— YOUR TASK —
Range to reproduce from the entries below: the line with "formula & space", the line with "r²SCAN & calculated band-gap energy 0.00 eV \\", and every line in between. Give them exactly and give nothing else.

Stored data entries
□ □ □ □
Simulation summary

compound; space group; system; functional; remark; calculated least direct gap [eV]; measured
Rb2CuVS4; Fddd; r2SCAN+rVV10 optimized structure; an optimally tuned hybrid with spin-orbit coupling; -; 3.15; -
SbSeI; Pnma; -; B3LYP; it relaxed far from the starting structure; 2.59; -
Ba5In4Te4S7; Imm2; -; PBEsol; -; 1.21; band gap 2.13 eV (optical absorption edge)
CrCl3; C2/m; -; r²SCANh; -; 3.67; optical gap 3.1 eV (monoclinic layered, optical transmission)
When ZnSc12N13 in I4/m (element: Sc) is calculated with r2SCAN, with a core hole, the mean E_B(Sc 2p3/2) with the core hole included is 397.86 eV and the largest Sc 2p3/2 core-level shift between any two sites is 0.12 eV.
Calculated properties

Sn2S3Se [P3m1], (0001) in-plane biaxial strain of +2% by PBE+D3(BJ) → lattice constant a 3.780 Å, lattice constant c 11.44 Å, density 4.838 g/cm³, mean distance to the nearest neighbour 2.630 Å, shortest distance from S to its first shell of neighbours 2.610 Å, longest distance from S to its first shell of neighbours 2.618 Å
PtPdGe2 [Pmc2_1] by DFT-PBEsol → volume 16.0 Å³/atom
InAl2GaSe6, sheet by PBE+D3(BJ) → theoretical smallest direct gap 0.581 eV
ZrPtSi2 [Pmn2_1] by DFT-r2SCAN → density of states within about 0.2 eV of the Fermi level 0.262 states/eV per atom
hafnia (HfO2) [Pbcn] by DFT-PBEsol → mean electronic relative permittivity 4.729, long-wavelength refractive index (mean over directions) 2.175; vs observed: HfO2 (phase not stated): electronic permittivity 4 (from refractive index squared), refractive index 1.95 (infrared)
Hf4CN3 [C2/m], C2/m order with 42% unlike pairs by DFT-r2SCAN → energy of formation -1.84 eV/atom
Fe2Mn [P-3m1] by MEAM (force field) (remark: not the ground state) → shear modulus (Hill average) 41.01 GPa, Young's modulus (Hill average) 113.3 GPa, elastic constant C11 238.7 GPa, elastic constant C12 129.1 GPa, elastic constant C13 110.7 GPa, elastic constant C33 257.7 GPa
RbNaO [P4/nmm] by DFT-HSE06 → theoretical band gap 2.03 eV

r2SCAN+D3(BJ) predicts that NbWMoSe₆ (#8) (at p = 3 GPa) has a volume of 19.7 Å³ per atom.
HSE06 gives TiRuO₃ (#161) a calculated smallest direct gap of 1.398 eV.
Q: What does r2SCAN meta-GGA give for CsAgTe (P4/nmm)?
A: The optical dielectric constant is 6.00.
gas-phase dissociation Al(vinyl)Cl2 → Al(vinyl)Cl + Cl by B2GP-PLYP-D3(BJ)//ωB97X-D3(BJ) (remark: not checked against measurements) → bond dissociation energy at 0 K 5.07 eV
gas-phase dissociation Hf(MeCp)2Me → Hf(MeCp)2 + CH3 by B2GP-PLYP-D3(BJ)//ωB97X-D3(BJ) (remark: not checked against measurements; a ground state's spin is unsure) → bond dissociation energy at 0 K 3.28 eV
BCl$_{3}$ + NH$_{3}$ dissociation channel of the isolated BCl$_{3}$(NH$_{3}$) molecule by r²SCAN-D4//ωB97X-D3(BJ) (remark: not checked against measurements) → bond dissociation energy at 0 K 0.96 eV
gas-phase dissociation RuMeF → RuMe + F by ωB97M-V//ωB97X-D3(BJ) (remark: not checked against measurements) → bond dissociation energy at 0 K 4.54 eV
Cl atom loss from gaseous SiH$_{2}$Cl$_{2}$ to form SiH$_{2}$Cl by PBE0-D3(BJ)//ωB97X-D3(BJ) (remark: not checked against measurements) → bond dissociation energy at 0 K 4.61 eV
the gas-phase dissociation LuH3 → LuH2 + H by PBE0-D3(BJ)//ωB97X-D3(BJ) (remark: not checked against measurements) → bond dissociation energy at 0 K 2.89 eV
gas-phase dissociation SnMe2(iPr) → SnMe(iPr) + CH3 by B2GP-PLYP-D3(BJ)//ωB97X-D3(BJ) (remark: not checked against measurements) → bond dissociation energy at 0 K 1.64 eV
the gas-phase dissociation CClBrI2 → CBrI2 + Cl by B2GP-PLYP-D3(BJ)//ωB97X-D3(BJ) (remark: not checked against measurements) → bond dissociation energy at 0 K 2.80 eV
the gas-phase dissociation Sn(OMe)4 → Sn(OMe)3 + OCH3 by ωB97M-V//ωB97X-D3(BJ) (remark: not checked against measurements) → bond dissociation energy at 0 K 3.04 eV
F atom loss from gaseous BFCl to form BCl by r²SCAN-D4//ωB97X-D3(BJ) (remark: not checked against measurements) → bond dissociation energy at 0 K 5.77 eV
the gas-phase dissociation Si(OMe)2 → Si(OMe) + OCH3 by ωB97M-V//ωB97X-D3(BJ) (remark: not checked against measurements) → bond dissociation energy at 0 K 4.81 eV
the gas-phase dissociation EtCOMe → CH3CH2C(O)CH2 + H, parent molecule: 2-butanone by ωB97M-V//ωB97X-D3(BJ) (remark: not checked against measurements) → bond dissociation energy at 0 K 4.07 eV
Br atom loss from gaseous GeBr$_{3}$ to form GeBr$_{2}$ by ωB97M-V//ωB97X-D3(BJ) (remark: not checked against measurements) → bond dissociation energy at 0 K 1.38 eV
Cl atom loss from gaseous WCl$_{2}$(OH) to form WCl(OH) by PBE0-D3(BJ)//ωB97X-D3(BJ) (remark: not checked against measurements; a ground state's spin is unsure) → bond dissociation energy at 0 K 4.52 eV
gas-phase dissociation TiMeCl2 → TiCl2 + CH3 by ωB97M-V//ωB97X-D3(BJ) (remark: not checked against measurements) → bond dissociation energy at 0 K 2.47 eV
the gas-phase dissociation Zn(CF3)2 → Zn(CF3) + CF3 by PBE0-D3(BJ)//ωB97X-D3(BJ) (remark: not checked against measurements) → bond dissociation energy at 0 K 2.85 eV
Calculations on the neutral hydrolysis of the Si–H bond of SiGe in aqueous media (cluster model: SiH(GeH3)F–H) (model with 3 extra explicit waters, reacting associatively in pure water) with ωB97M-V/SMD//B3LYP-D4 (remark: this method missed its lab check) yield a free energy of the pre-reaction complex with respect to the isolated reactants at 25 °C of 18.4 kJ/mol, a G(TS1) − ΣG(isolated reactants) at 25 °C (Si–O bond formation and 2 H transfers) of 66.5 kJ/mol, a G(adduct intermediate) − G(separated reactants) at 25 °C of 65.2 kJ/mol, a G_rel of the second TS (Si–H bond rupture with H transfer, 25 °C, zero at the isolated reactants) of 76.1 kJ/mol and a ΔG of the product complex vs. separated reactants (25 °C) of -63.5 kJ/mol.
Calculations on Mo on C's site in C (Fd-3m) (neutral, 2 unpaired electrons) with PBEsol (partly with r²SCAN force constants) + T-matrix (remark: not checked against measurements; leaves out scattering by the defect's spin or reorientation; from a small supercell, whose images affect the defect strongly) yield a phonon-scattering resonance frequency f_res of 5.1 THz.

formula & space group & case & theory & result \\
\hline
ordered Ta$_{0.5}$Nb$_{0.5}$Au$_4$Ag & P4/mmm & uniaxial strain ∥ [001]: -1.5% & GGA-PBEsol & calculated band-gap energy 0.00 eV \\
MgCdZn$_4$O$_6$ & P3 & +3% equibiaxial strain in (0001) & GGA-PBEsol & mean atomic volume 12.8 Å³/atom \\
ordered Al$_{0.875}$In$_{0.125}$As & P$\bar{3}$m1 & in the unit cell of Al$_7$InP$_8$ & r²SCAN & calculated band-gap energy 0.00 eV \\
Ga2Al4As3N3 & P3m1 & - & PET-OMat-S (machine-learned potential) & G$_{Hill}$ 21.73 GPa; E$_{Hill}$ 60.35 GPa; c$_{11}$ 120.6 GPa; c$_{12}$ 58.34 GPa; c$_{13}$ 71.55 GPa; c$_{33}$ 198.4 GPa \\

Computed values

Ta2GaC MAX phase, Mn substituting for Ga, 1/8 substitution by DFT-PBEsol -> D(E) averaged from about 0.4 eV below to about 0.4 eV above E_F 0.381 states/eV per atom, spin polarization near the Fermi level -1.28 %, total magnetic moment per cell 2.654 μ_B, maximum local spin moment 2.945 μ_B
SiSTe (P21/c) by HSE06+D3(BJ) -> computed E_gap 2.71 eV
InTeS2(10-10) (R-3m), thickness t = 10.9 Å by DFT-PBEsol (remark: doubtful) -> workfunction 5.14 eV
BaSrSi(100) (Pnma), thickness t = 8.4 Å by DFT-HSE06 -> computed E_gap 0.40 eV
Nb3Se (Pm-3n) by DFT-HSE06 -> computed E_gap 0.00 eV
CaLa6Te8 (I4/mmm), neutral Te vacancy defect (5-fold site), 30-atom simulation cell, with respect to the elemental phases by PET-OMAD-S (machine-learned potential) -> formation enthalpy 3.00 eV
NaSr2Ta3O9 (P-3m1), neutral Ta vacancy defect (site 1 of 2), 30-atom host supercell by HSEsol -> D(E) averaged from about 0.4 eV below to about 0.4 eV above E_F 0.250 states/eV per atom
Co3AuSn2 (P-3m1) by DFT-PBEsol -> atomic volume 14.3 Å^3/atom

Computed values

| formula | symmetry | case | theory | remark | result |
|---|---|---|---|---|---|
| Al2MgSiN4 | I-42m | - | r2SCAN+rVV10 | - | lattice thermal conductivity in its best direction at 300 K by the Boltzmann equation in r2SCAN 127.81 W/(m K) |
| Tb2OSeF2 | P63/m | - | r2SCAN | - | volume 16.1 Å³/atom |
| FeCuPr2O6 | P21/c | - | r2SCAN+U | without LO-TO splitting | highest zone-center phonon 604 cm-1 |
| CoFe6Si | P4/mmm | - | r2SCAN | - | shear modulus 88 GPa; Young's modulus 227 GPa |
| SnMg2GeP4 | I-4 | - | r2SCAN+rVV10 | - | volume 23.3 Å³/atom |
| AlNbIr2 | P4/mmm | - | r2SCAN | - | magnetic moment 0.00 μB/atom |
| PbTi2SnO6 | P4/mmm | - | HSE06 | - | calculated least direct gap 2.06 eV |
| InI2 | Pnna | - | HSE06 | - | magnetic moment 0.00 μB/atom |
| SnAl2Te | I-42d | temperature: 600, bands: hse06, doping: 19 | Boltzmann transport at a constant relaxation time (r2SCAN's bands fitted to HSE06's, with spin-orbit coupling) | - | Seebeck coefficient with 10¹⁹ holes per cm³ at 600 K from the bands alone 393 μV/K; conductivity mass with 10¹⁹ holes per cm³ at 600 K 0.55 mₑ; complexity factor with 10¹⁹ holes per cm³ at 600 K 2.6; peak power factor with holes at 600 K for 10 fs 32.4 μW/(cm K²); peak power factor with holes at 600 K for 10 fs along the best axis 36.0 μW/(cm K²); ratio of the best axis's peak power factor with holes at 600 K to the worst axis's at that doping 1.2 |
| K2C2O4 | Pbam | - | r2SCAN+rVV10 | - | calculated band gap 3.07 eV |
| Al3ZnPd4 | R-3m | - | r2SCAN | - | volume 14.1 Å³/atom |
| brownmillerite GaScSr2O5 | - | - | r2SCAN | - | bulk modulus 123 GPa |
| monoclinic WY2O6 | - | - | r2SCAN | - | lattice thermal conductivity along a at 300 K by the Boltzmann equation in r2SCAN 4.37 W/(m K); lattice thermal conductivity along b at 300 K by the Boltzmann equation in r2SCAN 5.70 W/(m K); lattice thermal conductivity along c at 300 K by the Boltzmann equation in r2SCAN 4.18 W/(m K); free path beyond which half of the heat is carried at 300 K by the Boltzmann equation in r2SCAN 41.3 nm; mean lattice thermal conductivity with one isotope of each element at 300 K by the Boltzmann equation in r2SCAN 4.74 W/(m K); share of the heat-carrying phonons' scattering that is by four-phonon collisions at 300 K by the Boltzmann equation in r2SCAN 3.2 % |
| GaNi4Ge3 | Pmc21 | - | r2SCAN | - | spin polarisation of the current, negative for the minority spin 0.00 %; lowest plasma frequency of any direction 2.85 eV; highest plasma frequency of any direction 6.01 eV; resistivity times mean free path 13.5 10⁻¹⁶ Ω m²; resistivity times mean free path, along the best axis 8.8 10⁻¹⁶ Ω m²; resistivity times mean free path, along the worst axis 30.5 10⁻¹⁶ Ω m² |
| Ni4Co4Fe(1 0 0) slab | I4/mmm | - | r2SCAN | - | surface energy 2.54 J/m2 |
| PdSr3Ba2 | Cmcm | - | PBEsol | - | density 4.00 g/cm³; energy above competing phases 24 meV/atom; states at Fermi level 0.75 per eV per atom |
□ □ □ □
— WRITTEN RESPONSE —
formula & space group & case & theory & result \\
\hline
ordered Ta$_{0.5}$Nb$_{0.5}$Au$_4$Ag & P4/mmm & uniaxial strain ∥ [001]: -1.5% & GGA-PBEsol & calculated band-gap energy 0.00 eV \\
MgCdZn$_4$O$_6$ & P3 & +3% equibiaxial strain in (0001) & GGA-PBEsol & mean atomic volume 12.8 Å³/atom \\
ordered Al$_{0.875}$In$_{0.125}$As & P$\bar{3}$m1 & in the unit cell of Al$_7$InP$_8$ & r²SCAN & calculated band-gap energy 0.00 eV \\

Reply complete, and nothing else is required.